Hi! I have some questions regarding S3 staging wit...
# ask-community-for-troubleshooting
a
Hi! I have some questions regarding S3 staging with a Snowflake destination and Postgres source. The documentation on part size states:
Affects the size limit of an individual Redshift table. Optional. Increase this if syncing tables larger than 100GB. Files are streamed to S3 in parts. This determines the size of each part, in MBs. As S3 has a limit of 10,000 parts per file, part size affects the table size. This is 10MB by default, resulting in a default table limit of 100GB. Note, a larger part size will result in larger memory requirements. A rule of thumb is to multiply the part size by 10 to get the memory requirement. Modify this with care.

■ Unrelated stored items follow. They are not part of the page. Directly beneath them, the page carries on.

Learned estimates of DFT results for real and hypothetical materials (not calculations).

ML-HSE06 + spin-orbit coupling run on GaAs0.0625P0.9375/In0.125Ga0.875P on GaAs0.8125P0.1875(001) (remark: this method failed a lab check) finished: conduction band offset Ec(second layer) − Ec(first layer) = 0.1 eV
ML-r2SCAN with HSE06 band edges run on Ti2WO4(PO4)2 (Pbcn), interstitial Ti, in the growth that favours it most (remark: further charges may be stable) finished: formation energy for EF in the middle of the band gap = -0.3 eV
ML-r²SCAN run on ZnZrCoRh (#216) finished: Drude plasma energy ħΩ_p = 3.1 eV
ML-r²SCAN run on ScWC₂ (#141), (100) surface plane finished: work function φ = 3.6 eV
ML-r²SCAN run on stack with a mixed oxide of strontium (75%) and tellurium (25%) between amorphous SiO₂ and amorphous HfO₂ (remark: a learned potential made the glass; this method failed a lab check; the HfO2 is largely crystalline) finished: gate threshold voltage shift = -1.02 V
an ML model of a dielectric-dependent hybrid + spin-orbit coupling run on interface of β-(InₓGa₁₋ₓ)₂O₃ (x = 0.25) with β-Al₁.₂₅In₀.₅Ga₀.₂₅O₃ on β-Al₀.₇₅In₀.₅Ga₀.₇₅O₃(−201) (remark: this method failed a lab check) finished: conduction band offset Ec(second layer) − Ec(first layer) = 0.7 eV
ML-r²SCAN run on a-ZrO₂-SiO₂ (34 mol% SiO₂, balance ZrO₂) (remark: a learned potential made the glass) finished: zero-frequency dielectric constant = 15
ML-r²SCAN run on ScPd/AlGaN₂(000-1) contact finished: interfacial energy = 0.2 J m⁻²
ML-r²SCAN run on CdAl₂Te₄ (#121), V_Te⁰ defect, Te-rich finished: defect formation energy = 2.5 eV
ML-r²SCAN run on InB4Mo7W (P-43m), (100) surface finished: surface energy σ = 2.8 J m⁻²
ML-r²SCAN run on La₂Al₄Sn₄TeAu (#81) finished: modulus of elasticity in shear = 21 GPa
ML-r2SCAN with HSE06's shift run on a-TiO₂-Al₂O₃-B₂O₃-La₂O₃ (molar ratio 63.9:16.3:10.2:9.5) (remark: a learned potential made the glass; this method failed a lab check) finished: estimated Tauc gap energy ET = 4.3 eV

# A fitted model's guesses for known or invented materials

Task: estimate the ML-r2SCAN result for Y3Hf3Nb2Ge4 (space group I4mm).
Answer: L* value 75.5

Q: What does ML-r2SCAN give for Pd4In3Ge (space group Pmm2)?
A: The L* value is 81.8.

Task: estimate the ML-r2SCAN result for GaCu2SnRh2 (space group Amm2).
Answer: L* value 76.7

Q: What does ML-r2SCAN give for Cu4Ni10Ag2Pd5 (space group Cmm2)?
A: The L* value is 84.1.

Q: What does ML-r2SCAN give for Y6Al12Ga5As8Pt4W5 (space group P4/mmm)?
A: The L* value is 74.5.

Q: What does ML-r2SCAN give for Dy2Rh3Mg (space group P4/mmm)?
A: The L* value is 76.3.

Q: What does ML-r2SCAN give for Ag7Fe5In (space group Imm2)?
A: The L* value is 82.8.

Task: estimate the ML-r2SCAN result for NbZnS (space group Amm2).
Answer: L* value 74.6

Values estimated by a neural network

When aluminium tantalate (AlTaO4) [P-1, no. 2] is calculated with ML-DFT (r2SCAN), the formation enthalpy is -3.2 eV per atom. When Ba9Cu8Ag6Sn6Au3 [P42/nnm] is calculated with ML-DFT (r2SCAN), the formation enthalpy is -0.4 eV per atom. We ran ML-DFT (r2SCAN) on K2CuH2F8 [Amm2] and found that its formation enthalpy is -2.0 eV per atom. We ran ML-hybrid DFT (HSE06) on gallium borate (GaBO3) [C2/c, no. 15] and found that its formation enthalpy is -2.2 eV per atom.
Predictions of a model fitted to DFT for materials that may not exist (not first-principles results).

ML-r2SCAN with spin–orbit coupling predicts that rhombohedral Cs3K3Ag6P4 (space group No. 146) has a valence spin splitting of 0.26 meV.

ML-r2SCAN with spin–orbit coupling gives Ba3La4Mg9As12 (space group P63/mmc) a valence spin splitting of 0.00 meV.

ML-r2SCAN with spin–orbit coupling predicts that monoclinic Tl2Y2TeS6 (space group No. 12) has a valence spin splitting of 0.00 meV.

ML-r2SCAN with spin–orbit coupling predicts that orthorhombic TaBr2F2 (space group No. 71) has a valence spin splitting of 0.00 meV.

Estimates, from a fitted model

Columns: ML-estimated temperature of fusion [K]; ML-estimated Debye temperature [K]; ML-estimated highest phonon frequency [cm⁻¹]
Bi₃Br₂₄I₆Ru = 433, 100, 250
C₄GaN₄Rb = 420, 160, 2300
CoSnW = 1551, 330, 270
BZr = 2499, 600, 650
GaIrSrTl = 1196, 180, 210
HTl = 379, 110, 970
CaCl₆Rb₄ = 997, 190, 220
Eu₃Ni₂Sn₇ = 1152, 220, 200
Br₂O₅ = 378, 220, 890
InTi = 1633, 340, 240
Co₂SiYb = 1609, 320, 350
TbK3F6 = 1297, 290, 460
TiHSeN = 1103, 320, 2000
GaSe₆Tb₃ = 1527, 230, 250
InIr₂ = 1775, 240, 220
Al₀.₀₈Ga₀.₉₂As = 1394, 340, 350
AsGe₂ = 895, 290, 260
Cr2Se = 1452, 290, 280
FeS₀.₉₉O₀.₀₁ = 1428, 300, 370
Ga₁₂Sb = 451, 240, 200
Ca0.76Sr0.24F2 (Fm-3m) = 1568, 460, 370
Sr₀.₇Ho₃Mg₀.₅SiS₆.₃ = 1707, 300, 470
As₄Se₁₃Te₁₂ = 567, 160, 240
As₂Na₆SbTm = 1240, 270, 230
HgTe₅Tm₂Zn = 1313, 170, 200
Br₆K₃La = 895, 150, 180
Bi18H15NS2 = 495, 130, 1300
HfZn2/AlN(0001) interface | ML-DFT-r2SCAN | interfacial energy γ: 1.21 J/m²
Pt2Ge/ZnS(110) interface | ML-DFT-r2SCAN | interfacial energy γ: 1.09 J/m²
Ca/AlGaN2(10-10) interface | ML-DFT-r2SCAN | interfacial energy γ: -0.27 J/m²
ScAl3/4H-SiC(0001) interface | ML-DFT-r2SCAN | interfacial energy γ: 1.61 J/m²
Ti3Pd5/InP(110) interface | ML-DFT-r2SCAN | interfacial energy γ: 0.07 J/m²
TiZn3 on InGaP2(110) | ML-DFT-r2SCAN | interfacial energy γ: 0.42 J/m²
Pd2Ge on Ge(001) | ML-DFT-r2SCAN | interfacial energy γ: 0.86 J/m²
Ga/CdZnTe2(110) interface | ML-DFT-r2SCAN | interfacial energy γ: 0.54 J/m²
W/F-terminated diamond(111) interface | ML-DFT-r2SCAN | interfacial energy γ: -1.88 J/m²
HfN/Ga2AsSb(001) interface | ML-DFT-r2SCAN | interfacial energy γ: 1.09 J/m²
Fe3Si on 4H-SiC(000-1) | ML-DFT-r2SCAN | interfacial energy γ: 2.85 J/m²
PtSn2/Cd2SeTe(110) interface | ML-DFT-r2SCAN | interfacial energy γ: 0.65 J/m²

Crystal, Space group, System, Method, Remark, Result
orthorhombic RaCoO2, Cmcm, -, ML-DFT-r2SCAN, -, εs 18.4
a-W48Mo13B24N15, -, -, ML-DFT-r2SCAN, a learned potential made the glass; the modulus is about 15% above a fully relaxed glass's, Young's modulus of elasticity 266 GPa
tetragonal La2Mn4Si3Ru2, P4/nmm, -, ML-DFT-r2SCAN, -, plasma frequency 1.79 eV
Sr2MgN2, Ibam, "neutral Mg vacancy, Mg-rich", ML-DFT-r2SCAN, -, defect formation energy 3.73 eV
P-43m Cu3NbSe4(110) on C2/c LaNbO4(110), -, -, ML-r2SCAN+rVV10, this method failed a lab check, interfacial work of separation 0.89 J/m²
Cs2LiInBi2, Ibam, at 300 K, ML-r2SCAN+rVV10, -, isotopically pure κph 1.16 W m-1 K-1
"V2AlC (0001) [P6_3/mmc]/CdZnTe2 (100) [P-4m2] [zincblende (110)] interface, lattice match 2", -, -, ML-r2SCAN+rVV10, this method failed a lab check, interfacial work of separation 2.30 J/m²
1L-phosphorene contacted by Hf (0001), -, -, ML-r2SCAN+rVV10, -, ideal work of separation (unrelaxed) 5.05 J/m²
LaAsS3, Pnma, (210) surface, ML-DFT-r2SCAN, -, ionization energy 5.33 eV
CaCuSiPt2, Pbam, -, ML-DFT-r2SCAN, -, plasma frequency 4.32 eV
a-B0.65Si0.35O1.552N0.082, -, -, ML-r2SCAN with HSE06's shift, a learned potential made the glass; this method failed a lab check, predicted Tauc band gap 6.79 eV
BaTiO3 (11-20) [R3m] on a LiZnN (110) [F-43m] substrate, -, -, ML-r2SCAN+rVV10 with HSE06 band edges, -, Ev(BaTiO3) - Ev(LiZnN) -2.88 eV
a-Ge14Te54Se32, -, -, ML-r2SCAN+rVV10, a learned potential made the glass, E_form 0.01 eV/atom
Pm-3m FeCo(110) on P63mc GaN(11-20), -, -, ML-r2SCAN+rVV10 with HSE06 band edges, this method failed a lab check, n-SBH 1.10 eV
trigonal Ca3Si6O12N2, P-3, -, ML-DFT-r2SCAN, without LO-TO splitting, maximum zone-center phonon frequency (no LO-TO splitting) 1128 cm^-1
triclinic Tl(CO3)3·6H2O, P-1, -, ML-r2SCAN+rVV10, -, effective mass of electrons 4.7 m_e
Cu3B6Ir4Pt2, Pmmm, -, ML-DFT-r2SCAN, -, formation energy per atom -0.20 eV/atom
PtF4 (010) [Fdd2] on a MgSiAs2 (100) [I-42d] substrate, -, -, ML-r2SCAN+rVV10 with HSE06 band edges, -, Ev(PtF4) - Ev(MgSiAs2) -1.67 eV
a-Si18As29Te9Se44, -, -, ML-DFT-HSE06, a learned potential made the glass, predicted bandgap energy with band tails omitted 2.25 eV
Nb2AlC (0001) [P6_3/mmc]/BAsO4 (100) [I-4] contact, -, -, ML-r2SCAN+rVV10 with HSE06 band edges, this method failed a lab check, n-SBH 1.94 eV
orthorhombic Pr2GaSb3, Immm, -, ML-r2SCAN+rVV10, -, G 32.8 GPa
tetragonal Ca3Hf3TlO9, I-42m, -, ML-DFT-r2SCAN, -, formation energy per atom -3.23 eV/atom
hexagonal Ba2RhNbO6, P6_3/mmc, -, ML-PBE0, -, electronic part of the relative permittivity (εel) 5.26
"a-Si81N19 (at.%, 2.487 g/cc)", -, -, ML-r2SCAN+rVV10, a learned potential made the glass, E_form -0.10 eV/atom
{"formula": "Hf₂N₂Te", "sg": "P4₂/mmc", "case": "F-for-Te substitution", "xc": "ML-HSE", "remark": "further charges may be stable", "transition level above valence band (+1/0) [eV]": 1.31}
{"formula": "BiDy3Ga6", "sg": "Cmmm", "xc": "ML-r²SCAN", "shear modulus [GPa]": 41.5}
{"formula": "Fe₃MoIr₂F₁₈(0001) surface", "sg": "R3̄", "case": "from the bulk band edges", "xc": "ML-r²SCAN+U", "ionization energy [eV]": 7.11}
{"formula": "In₀.₃₇₅Ga₀.₆₂₅As₀.₈₁₂₅P₀.₁₈₇₅/In₀.₃₇₅Al₀.₅Ga₀.₁₂₅P interface, (001) orientation, at the in-plane lattice constant of GaAs", "xc": "ML-HSE06 + spin-orbit coupling", "remark": "this method failed a lab check", "hole barrier from the first layer into the second [eV]": 0.78}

monoclinic Cs₃CdCl₅ (space group P2/m, No. 10) by ML-HSE06 -> estimated band gap 5.2 eV
tetragonal sodium diselenide (space group I4/mmm, No. 139) by ML-HSE06 -> estimated band gap 1.2 eV
monoclinic C₁₄H₁₂N₂O₆ (space group P2₁/c, No. 14) by ML-HSE06 -> estimated band gap 3.4 eV
orthorhombic Y₂Se₂S (space group Pnma, No. 62) by ML-G0W0 with spin-orbit coupling -> estimated band gap 1.6 eV
hexagonal La₄GaBi₂N₇ (space group P6̄2m, No. 189) by ML-HSE06 -> estimated band gap 1.0 eV
orthorhombic La₂GdHfO₅N (space group Cmc2₁, No. 36) by ML-HSE06 -> estimated band gap 3.8 eV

• I see that the default value is '5' in my local build, though the documentation says '10MB'. Is this just a typo, or am I missing something? • I want to try syncing a ~1TB table using this method, which would mean that I should increase the part size to ~100MB, correct? • Which container does the memory requirement rule of thumb apply to? I am working in Kubernetes and want to get my resource limits right.
👀 1
a
Hi @Andrew Morrison, are you using redshift or snowflake as a destination? I think you pasted the Redshift documentation but mentioned you want to use Snowflake.
I checked the doc and there's a typo indeed
a
I am using Snowflake as a destination. I just copied the documentation from https://docs.airbyte.com/integrations/destinations/snowflake#aws-s3. I was wondering why it mentions Redshift at all.
a
I opened an issue to fix the doc. So you're right, 5Mb is the default value. You're right about trying 100MB part size. The data transfer is handled by sync pods that are dynamically created. You can tweak the
JOB_MAIN_CONTAINER_MEMORY_REQUEST
and
JOB_MAIN_CONTAINER_MEMORY_LIMIT
environment variable to change the memory requirements.
a
Awesome, thank you for the information!